Olympic Village opened, with tea rooms and censored internet cafes
Beijing (AsiaNews/Agencies) - Beijing yesterday inaugurated the new village for the Olympic athletes, beneath a milky gray sky heavy with the pollution that restrictions on vehicles have not yet improved. New anti-pollution measures are under consideration, while the Chinese athletes have appeared in public for the first time in many months.
About 300 athletes and their trainers participated in the ceremony, not far from the "Bird's Nest" stadium, barely visible through the hazy atmosphere. The blocking of about 2 million out of 3.3 million vehicles in the capital, and the closing of many factories has not brought the hoped-for benefits, and now hopes are set on the arrival of rain and winds from the north, to sweep away the blanket of pollution.
Du Shaozhong, deputy director of Beijing's environmental protection agency, explains that "more drastic measures have been prepared", like the blocking of 90% of private vehicles, and "the closing of many more factories, both in Beijing and in the surrounding areas".
The Chinese Olympic athletes - 639 of them - have been "in training" for months, far from the press and from public curiosity, and even from their friends, and after the ceremony they went back into hiding. The undeclared objective is that of winning more competitions than the United States. The guests of honor included basketball icon Yao Ming (in the photo) and hurdles champion Liu Xiang, who were fawned over by an enthusiastic crowd and questioned by journalists.
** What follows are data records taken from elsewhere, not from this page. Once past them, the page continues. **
Simulation summary

HCl* on Si-terminated t-MoSi₂(112) / rev-vdW-DF2 (remark: this method missed its lab check on binding energies) / adsorption Gibbs free energy ΔG_ads(T, p) at T = 200 °C and p = 10 Pa, harmonic approximation 0.69 eV / adsorption Gibbs free energy ΔG_ads(T, p) at T = 300 °C and p = 10 Pa, harmonic approximation 0.88 eV / adsorption Gibbs free energy ΔG_ads(T, p) at T = 400 °C and p = 10 Pa, harmonic approximation 1.08 eV
MoOBr₂* on Mo(321) / optB88-vdW//rev-vdW-DF2 (remark: the same calculation in rev-vdW-DF2 missed its lab check on binding energies; a pose with a barely broken bond is lower; some starts fell apart, so it may be short-lived) / adsorption Gibbs free energy ΔG_ads(T, p) at T = 200 °C and p = 10 Pa, harmonic approximation -4.84 eV / adsorption Gibbs free energy ΔG_ads(T, p) at T = 300 °C and p = 10 Pa, harmonic approximation -4.54 eV / adsorption Gibbs free energy ΔG_ads(T, p) at T = 400 °C and p = 10 Pa, harmonic approximation -4.24 eV
cyclo[CH(SiCl₃)CHCHCHCH] adsorbed on Si-terminated C54-TiSi₂(111) / rev-vdW-DF2 (remark: this method missed its lab check on binding energies) / adsorption Gibbs free energy ΔG_ads(T, p) at T = 200 °C and p = 10 Pa, harmonic approximation 0.70 eV / adsorption Gibbs free energy ΔG_ads(T, p) at T = 300 °C and p = 10 Pa, harmonic approximation 1.00 eV / adsorption Gibbs free energy ΔG_ads(T, p) at T = 400 °C and p = 10 Pa, harmonic approximation 1.30 eV
Ru(EtCp)(dmpd) adsorbed on Ru(10-15), dmpd: 2,4-dimethylpentadienyl / rev-vdW-DF2 (remark: this method missed its lab check on binding energies) / adsorption Gibbs free energy ΔG_ads(T, p) at T = 200 °C and p = 10 Pa, harmonic approximation -2.82 eV / adsorption Gibbs free energy ΔG_ads(T, p) at T = 300 °C and p = 10 Pa, harmonic approximation -2.54 eV / adsorption Gibbs free energy ΔG_ads(T, p) at T = 400 °C and p = 10 Pa, harmonic approximation -2.26 eV
Si₂H₆ on a NiSi(010) surface terminated by both Ni and Si atoms (indexed with b < a < c) / rev-vdW-DF2 (remark: this method missed its lab check on binding energies) / adsorption Gibbs free energy ΔG_ads(T, p) at T = 200 °C and p = 10 Pa, harmonic approximation 0.24 eV / adsorption Gibbs free energy ΔG_ads(T, p) at T = 300 °C and p = 10 Pa, harmonic approximation 0.48 eV / adsorption Gibbs free energy ΔG_ads(T, p) at T = 400 °C and p = 10 Pa, harmonic approximation 0.73 eV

The village has 42 residential complexes, and a large recreational area, to host the estimated 16,000 athletes, trainers, and officials from all over the world. The recreational area, the only area open to the media yesterday, is a combination of Chinese tradition and efficiency: it has an acupuncture and massage salon, a traditional tea room, churches for the various religions, and a learning center for those who want to understand the basics of the Chinese language. "We will also give foreign athletes Chinese names at their request", explains a volunteer teacher, "based on the pronunciation of their names in their native tongue and their individual personality as well".
Some foreign officials are enthusiastic over the green space, the fountains, and the recreational rooms. But some others observe that censorship at the internet cafes in the village is the same as for the rest of the country, despite promises that sites like the BBC in Chinese would not be blocked: the organizers respond that the problem depends on "technical issues" that were not explained further.